**Instructions to follow:** Decide whether each of these statements agrees with the text on workplace trust and POSH, answering yes or no and quoting exactly the words that settle it. 1. The 2013 Act requires employers to form Internal Committees. 2. The Ernst & Young survey was carried out before India's #MeToo movement. 3. Follow-up workplace studies found different barriers from those in the survey.

[[ Excerpt, beginning ]]

Beyond POSH: Rebuilding Workplace Trust When Compliance Fails

By adminitfy
April 15, 2026 2 Min Read
0

When allegations surfaced within one of India’s most trusted corporate institutions — the recent controversy involving Tata Consultancy Services — the matter quickly became a test of workplace safeguards that millions depend on nationwide. The case raises immediate questions about whether legal protections and internal procedures translate into real safety and accountability for employees.

India’s statutory framework for workplace sexual harassment is clear on paper. The Sexual Harassment of Women at Workplace (Prevention, Prohibition and Redressal) Act, 2013 requires employers to form Internal Committees, follow defined timelines and accept responsibility for redressal. Many companies report thousands of resolved complaints each year, suggesting broad formal compliance.

Yet beneath reported compliance lies persistent underreporting. A survey by Ernst & Young, conducted in the aftermath of India’s #MeToo movement, found substantial employee unfamiliarity with formal channels and reluctance to use them. Follow-up workplace studies point to the same barriers: fear of retaliation, doubts about confidentiality and scepticism over whether complaints produce fair outcomes.

[[ Excerpt, end ]]
[[ Data shown, beginning ]]

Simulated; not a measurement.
{"formula": "SrCeO2Br", "space_group": "Cmc2_1", "property": "band gap", "method": {"name": "HSE06, without phonons or spin–orbit coupling", "program": "dft", "known_error": "We have no test on such magnets, and in our tests on 44 magnetic insulators of 3d metals HSE06 missed the measured gap by 0.7 eV on average."}, "notes": ["The least direct gap is taken within one spin.", "Coordinates of k are in the reciprocal axes of the conventional cell.", "The remaining notes are on the crystal's structure and ground state.", "An order of f orbitals can distort a crystal far more here than it really does.", "r²SCAN+U can choose the wrong magnetic order, or give one to a crystal that really has none."], "caution": "The crystal's structure or ground state is in some doubt; see the notes after the results.", "values": {"band_gap_eV": 2.03, "gap_type": "indirect", "valence_top_at": "zone-boundary point k = (0, 1, 0)", "conduction_bottom_at": "Γ", "least_direct_gap_eV": 2.07, "least_direct_gap_at": "Γ", "sizes_of_the_largest_moments_within_atomic_spheres_μB": {"Ce": 0.92}}, "structure": {"cell": {"a": 5.875, "b": 13.129, "c": 5.84}, "sites": [["Sr", "4a", 0, 0.089, 0], ["Ce", "4a", 0, 0.42, 0.0052], ["O", "8b", 0.2369, 0.4999, 0.2491], ["Br", "4a", 0, 0.2489, 0.477]], "relaxed_in": "r²SCAN+U (U = 1 eV on Ce)", "starting_structure": "a calculated one, made by putting other elements into a structure from the Materials Project or the Crystallography Open Database and relaxing it with the learned potential PET-OMat"}, "ground_state": {"method": "r²SCAN+U", "program": "dft", "energy_above_hull_meV_per_atom": 36, "band_gap_eV": 0.79, "magnetic_order": "ferromagnetic", "kind_of_order_is_decided_in_this_method": false}, "notes_on_the_results": {"notes": ["Both edges belong to the majority spin.", "The remaining notes are on the crystal's structure and ground state.", "The crystal's relaxation began in space group Cmcm with 10 atoms in the primitive cell, and didn't keep that symmetry.", "The magnetic order is undecided, since the lowest states are too close to rank with confidence.", "The gap depends on the order: in r²SCAN+U and on the same k-points, another state, with opposed spins and no net moment, has a gap that is 0.06 eV wider."]}, "run_times": {"this_property": ["HSE06 single point with band energies (10 atoms, 36 k-points, bands at 3 k-points, spin-polarised): 7.3 min on 16 vCPUs (Intel Xeon)."]}}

[[ Data shown, end ]]

**Output for this task:**
1. Yes: "requires employers to form Internal Committees"
2. No: "conducted in the aftermath of India’s #MeToo movement"
3. No: "Follow-up workplace studies point to the same barriers"